My theory is this: Texas heat causes amnesia. Otherwise, this area would be deserted forever. Not even the Comanches and Tonkawa would’ve stuck around. Those natives weren’t stupid. They weren’t here for SXSW or the cheap beer and easy access to Mexican pot, like the hippies who followed. I can see them now, hanging out in August, saying to each other, Hey, if it’s this bad next June, we’re outta here. I got a friend in LA who has access to John Ford and Howard Hawks. We could be in the movies, bro.

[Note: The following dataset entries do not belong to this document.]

# Estimates from a network trained on simulations

With ML-r2SCAN, we obtain for Pu2YO6 in No. 71 a spin polarisation at Fermi level of 100 %.
With ML-r2SCAN, we obtain for Zr8Co3Al4 in P-4m2 a spin polarisation at Fermi level of 1 %.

Within ML-r2SCAN+rVV10 with HSE06 band edges, I$\bar{4}$2m Cu$_2$CdGeSe$_4$(001) covered by P6$_3$/mcm Zr$_5$Ge$_3$(10$\bar{1}$0) (remark: this method failed a lab check) is found to have an E$_c$ − E$_F$ at the interface of 0.4 eV.
O vacancy migration in Sc$_6$Re$_3$Ru$_3$N$_4$O$_{14}$ (Pnc2, #30) (path: the easiest) was studied in ML-r2SCAN on a learned potential's paths, where its migration energy equals 1.8 eV.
# Approximate values from a learned model for real and hypothetical materials (not simulated directly)

When OSe47Si24(-211) [P1] is calculated with ML-r2SCAN+rVV10, the specific surface energy is 0.16 J m-2.
When Ba9InP11Sb4 [P-4] is calculated with ML-r2SCAN, the isotope-pure κ_ph at T = 300 K, averaged over directions (BTE, r2SCAN) is 0.93 W/(m·K).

Compound	Symmetry	Case	Functional	Energy to exchange two nearby atoms [eV]
Nb2SnO7	P1	Nb–Sn exchange defect, charge: 0	ML-r2SCAN	0.5
Ru5LaSc2B2	P4/mbm	Sc–La exchange defect, charge: 0	ML-r2SCAN	0.1
PuHgNd2S6	P21/c	Hg–Pu exchange defect, charge: 0	ML-r2SCAN	1.1
GaRh2Fe4Si	P-4m2	Rh–Si exchange defect, charge: 0	ML-r2SCAN	0.5
CuYSmS3	Cmcm	Sm–Y exchange defect, charge: 0	ML-r2SCAN	0.0
Fe2CuO4	I41/amd	Cu–Fe exchange defect, charge: 0	ML-r2SCAN+U	0.3
Na2SnPd2Pt4Rh4	I4/mmm	Pd and Rh on each other's sites, charge: 0	ML-r2SCAN	-0.2
Au4Pt6Ni5Al20Y5	P-3m1	Al–Pt exchange defect, charge: 0	ML-r2SCAN	1.5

At the ML-r2SCAN+rVV10, against HSE06's band edges level, an interstitial fluorine atom (F<sub>i</sub>) in trigonal Bi<sub>4</sub>GeS<sub>7</sub> (P-3m1) shows an energy separation between the deepest defect level and the nearest band edge of 0.31 eV.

GeSiO4 [P3_121], Cl atom occupying an O lattice site / ML-r²SCAN with HSE06 band edges (remark: further charges may be stable) / transition level above valence band (0/-1): 4.87 eV
sodium lithium bromide Na2LiBr3 [Immm] / ML-DD-r²SCANH with spin-orbit coupling / estimated band gap: 7.28 eV
rubidium plutonium oxide RbPu2O6 [Amm2], (100) surface plane / ML-RPBE / adsorption energy of O by RPBE: 3.36 eV
Ga2Po3 [Cc] / ML-r²SCAN and r²SCAN+rVV10 / electronic permittivity: 14.6
aluminum tantalum oxide AlTaO4 [I4_1md] / ML-r2SCAN / hole mass: 1.78 m_e
ReB2(10−10) (rhenium diboride type) with a Pd(001) overlayer / ML-r²SCAN+rVV10 (remark: this method failed a lab check) / work of separation: 4.79 J/m²
Sc2Ti2O7 [C2/m], Ti vacancy / ML-r²SCAN with HSE06 band edges (remark: further charges may be stable) / transition level above valence band (0/-1): 2.44 eV
Li5Ga15P6Se10N4 [P2/m] / ML-r2SCAN / electronic permittivity by r2SCAN: 6.72
hafnium vanadium carbide HfV5C3 [C2/m], (111) surface plane / ML-r2SCAN / surface energy: 2.83 J/m2
monolayer TiS3 on Sc(10-10) / ML-r²SCAN+rVV10 / unrelaxed work of separation: 6.64 J/m²
lithium lanthanum telluride LiLa2Te4 [P2_1/m] / ML-r²SCAN+rVV10 / plasma frequency: 3.48 eV
ScNi/Si(100) stack, with Ti segregation / ML-r²SCAN with HSE06 band edges (remark: this method failed a lab check) / electron barrier: 0.21 eV
amorphous As33Sb6Te49Se12 / ML-r2SCAN (remark: a learned potential made the glass) / static dielectric constant: 25.6
Fe(100) (Im-3m)/ZrSiO4(110) (I4_1/amd) stack / ML-r²SCAN+rVV10 with HSE06 band edges (remark: this method failed a lab check) / electron barrier: 1.57 eV
Sc-Zn-Ga compound Sc3ZnGa2 [Cmcm], (001) surface plane / ML-r2SCAN / work function: 3.70 eV
CaAl2Si2O8 [P-1], Ca diffusion via vacancies, ion charge: 3, path: the easiest / ML-r²SCAN on a learned potential's paths / migration barrier: 2.37 eV
SmTi8AlP3Rh [I4mm], (112) surface / ML-r2SCAN / surface energy: 1.79 J/m2
K0.5Ag0.5NbO3/LaGa0.25Sc0.75O3 heterojunction on a (001) Ba0.5Pb0.5TiO3 substrate / an ML model of a dielectric-dependent hybrid with spin–orbit coupling (remark: this method failed a lab check) / electron barrier from the first layer into the second: 3.41 eV
AcCu2Ag8Pd2Au [Cmc2_1] / ML-r2SCAN / plasma frequency: 4.33 eV
Y-Mn-Co compound Y2MnCo2 [Immm] / ML-r2SCAN / shear modulus: 29.7 GPa
Rb2ZnCdMo2O9 [P2_1] / ML-r²SCANh / formation energy: -2.02 eV/atom
amorphous Sb57La36Ti7 oxynitride with 36% N / ML-r2SCAN (remark: a learned potential made the glass) / formation energy: -1.85 eV/atom
amorphous Ge36Sb6Ta43Se15 / ML-r²SCAN with HSE06's shift (remark: a learned potential made the glass; this method failed a lab check) / estimated Tauc gap: 2.07 eV
Sr2Pd(OH)8 [P2_1/c], O-on-Pd antisite / ML-HSE06 (remark: further charges may be stable) / transition level above valence band (0/-1): 2.30 eV
zinc beryllium oxide ZnBeO2 [Pmc2_1], Zn diffusing interstitially, ion charge: 2, path: the easiest / ML-r²SCAN+rVV10 on a learned potential's paths / migration barrier: 0.36 eV
Ba2B4Se13 [P2_1/c], N atom occupying a Se lattice site / ML-DD-RSH-CAM (remark: further charges may be stable) / transition level above valence band (0/-1): 1.14 eV
barium thorium sulfide BaTh2S5 [P2_1/c] / ML-r²SCAN+rVV10 / estimated band gap: 2.05 eV
La4MnPtAu2 [R-3m] / ML-r2SCAN / estimated band gap: 0.00 eV
amorphous Ge29Ga10S61 / ML-r²SCAN+D3 (remark: a learned potential made the glass) / formation energy: -0.37 eV/atom
Ba2SnVO6 [I4/mmm] / ML-r²SCAN+U / electron effective mass: 3.7 m_e
Ca8P7NO20 [Pmmm] / ML-HSE06 / electronic permittivity: 2.80
Fe3Y on an a-ZrO2 substrate / ML-r2SCAN (remark: a learned potential made the glass) / unrelaxed work of separation: 3.43 J/m²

On the other hand, maybe they discovered Barton Springs and the laid back Austin lifestyle and just got stuck here. Lazy. Tending to the poetic and artistic. The chief needed a jumpstart on his pony and sent someone for jumper cables and they never came back. Custer stuck around here after the Civil War, when the federal army came to keep an eye  on the Confederate reprobates, forerunners of Rick the Moron Perry’s proto-secessionist teabag head pals. Custer liked going down to Bouldin Creek to pick watercress for tea time sandwiches and hanging out with the kids from the deaf school to practice his sign language. I wonder if some of them played some linguistic tricks on him? Maybe that’s one reason he screwed up at the Battle of Little Big Horn. Maybe the heat fried his brain, implanting suicidal thoughts.

Who knows? I’m just guessing, but I couldn’t be far off.